| EXERCISE PROMPT |
According to the lecture notes on Gaussian process exercises, what value should nsamples be given?

| SOURCE DOCUMENT |
== Segment start ==

8.1. Lecture 21#
Follow-up to Gaussian process exercises#
Return to the notebook Exercise: Gaussian Process models with GPy.
Do sampling of different covariant functions in 2 Sampling from a Gaussian Process.
Predict
nsamples = 50
.
Try some combinations
linear \(\longrightarrow\) polynomial (try two to get quadratic). [See kernels.pdf Fig 1.1 (on page 2) and Fig. 1.2 (on page 4).]
For Gaussian Process Regression Model
distinguish between noise in data and noise in model
compare the true function in red to the curves
Other things you might play with:
Add a function for the true result (no noise) and add it (in red) to the plots.
Compare small data noise vs. large data noise.
Try making lengthscale very small \(\Lra\) explain the result. [Should return to the mean after a few length scales.]
Try optimizing with lengthscale very small (it doesn’t change \(\Lra\) optimize fails).

== Segment end ==

| MATERIAL SUPPLIED |
== Segment start ==

Computed values

CH3CC* dissociation to CH2CC* + H* at the (111) surface of nickel was studied in optB88-vdW//rev-vdW-DF2 (remark: the same calculation in rev-vdW-DF2 missed its lab check), where its activation barrier from the adsorbed reactant equals 0.87 eV.

Within HSE06 hybrid DFT, Zn on the B site in cubic BAs (in the q = -1 charge state) is found to have a distance from Zn to As (the 4 nearest As) of 2.26 Å and a stretching force constant between Zn and As (the 4 nearest As) of 11.0 eV/Å².

*Al(CH3)2Cl2 → *Al(CH3)2Cl + *Cl on RuAl(100) (Al-terminated) was studied in r2SCAN+rVV10//rev-vdW-DF2 (remark: this method puts whole depositions too far uphill), where its reaction energy (each species adsorbed separately) equals -0.02 eV.

Within rev-vdW-DF2, cyclo[CCHCHCHCH] adsorbed on Al/Sc-terminated Al3Sc(111) precovered with 10.3 N per nm² (in-plane cell area 1.16 nm²) (remark: the surface itself rearranges; may include a further rebuilding of the surface) is found to have a shortest bond from adsorbate C to surface Al of 1.98 Å, a shortest bond from adsorbate C to surface Sc of 2.47 Å, a longest C-C bond length within the adsorbate of 1.45 Å and a longest C-H bond length within the adsorbate of 1.10 Å.

Within ωB97M-V//ωB97X-D3(BJ), gaseous CuS (name: copper monosulfide) is found to have a change in the cation's energy on relaxing from the neutral's geometry of 0.01 eV and a change in the anion's energy on relaxing from the neutral's geometry of -0.02 eV.

Within r2SCAN meta-GGA, Ca/Hf co-doped zinc-blende Al0.67Sc0.33N (2.08% Ca and 2.08% Hf, as fractions of cation sites) (fully relaxed, single Al30Sc16HfCaN48 SQS) (remark: not checked against measurements) is found to have an energy relative to the wurtzite phase of 120.8 meV per formula unit.

Within B2GP-PLYP-D3(BJ)//ωB97X-D3(BJ), the gas-phase dissociation RhCp(CO)2 → RhCp(CO) + CO (remark: not checked against measurements; a ground state's spin is unsure) is found to have a bond dissociation energy at 0 K of 2.53 eV.

An O atom (bonded to 1 In, 1 Ga and 2 Zn at 1.87 to 2.23 Å) in amorphous 1:1:4 indium-gallium-zinc oxide (defect-free, melt-quenched sample 3) was studied in HSE06 on r2SCAN geometries (remark: such values missed their lab check; a learned potential made the glass), where its quadrupole coupling C_Q of ¹⁷O equals 2.76 MHz.

Within r2SCAN+rVV10, the reaction [C4H10O3Si]H* + Ru(EtCp)2 → [C4H10O3Si]Ru(EtCp)* + EtCpH (Ru(EtCp)2 = bis(ethylcyclopentadienyl)ruthenium) at a full inhibitor layer of butyltrihydroxysilane (bound by Si(nBu)(OH)3 → SiC4H11O3* + ½ H2; 5.6 per nm²) on bare TiN(100) slab (A = 1.78 nm² per cell) (remark: not checked against measurements; from a constrained structure, not a true saddle) is found to have a transition-state energy (relative to the separated reactants) of 8.32 eV.

Within DFT (PBEsol), a 4-atom Cu cluster on bare α-MoO3(010) (lowest form found, unreacted with the surface) (remark: the same calculation in r2SCAN+rVV10 missed its lab check; may include a change of the surface itself) is found to have a binding energy per atom against isolated adatoms (positive if bound) of 0.13 eV, an energy per atom relative to the bulk metal of 0.95 eV, a binding energy per atom against free atoms (positive if bound) of 3.13 eV and an energy to split into adsorbed clusters of 2 and 2 atoms of -0.05 eV.

Within PBE0-D3(BJ)//ωB97X-D3(BJ), the gas-phase ion-pair formation e⁻ + pyrazole → C3H3N2⁺ (SMILES C1=C[N]N=C1) + H⁻ + e⁻ (remark: not checked against measurements) is found to have a thermochemical threshold energy at 0 K of 13.43 eV.

Within r2SCAN+rVV10 with PBEsol's Born charges and ε∞, Ba-substituted perovskite SrTiO3 (3 Ba on Sr sites per 4 formula units) (lowest arrangement found, (110) film at -2% biaxial strain, space group Pmm2, pseudocubic axes a ≤ b, single domain at 0 K and fixed strain) (remark: this method missed its lab check; for one orientation of the dopants; the cell is polar, so this may be a frozen ferroelectric's response; omits the quantum motion that keeps real SrTiO3 non-polar) is found to have a mean static permittivity of 91.6, a static permittivity normal to the film of 47.0, a static permittivity along a of 54.6, a static permittivity along b of 54.6 and a static permittivity along c of 166.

== Segment end ==

| TASK RESULT |
50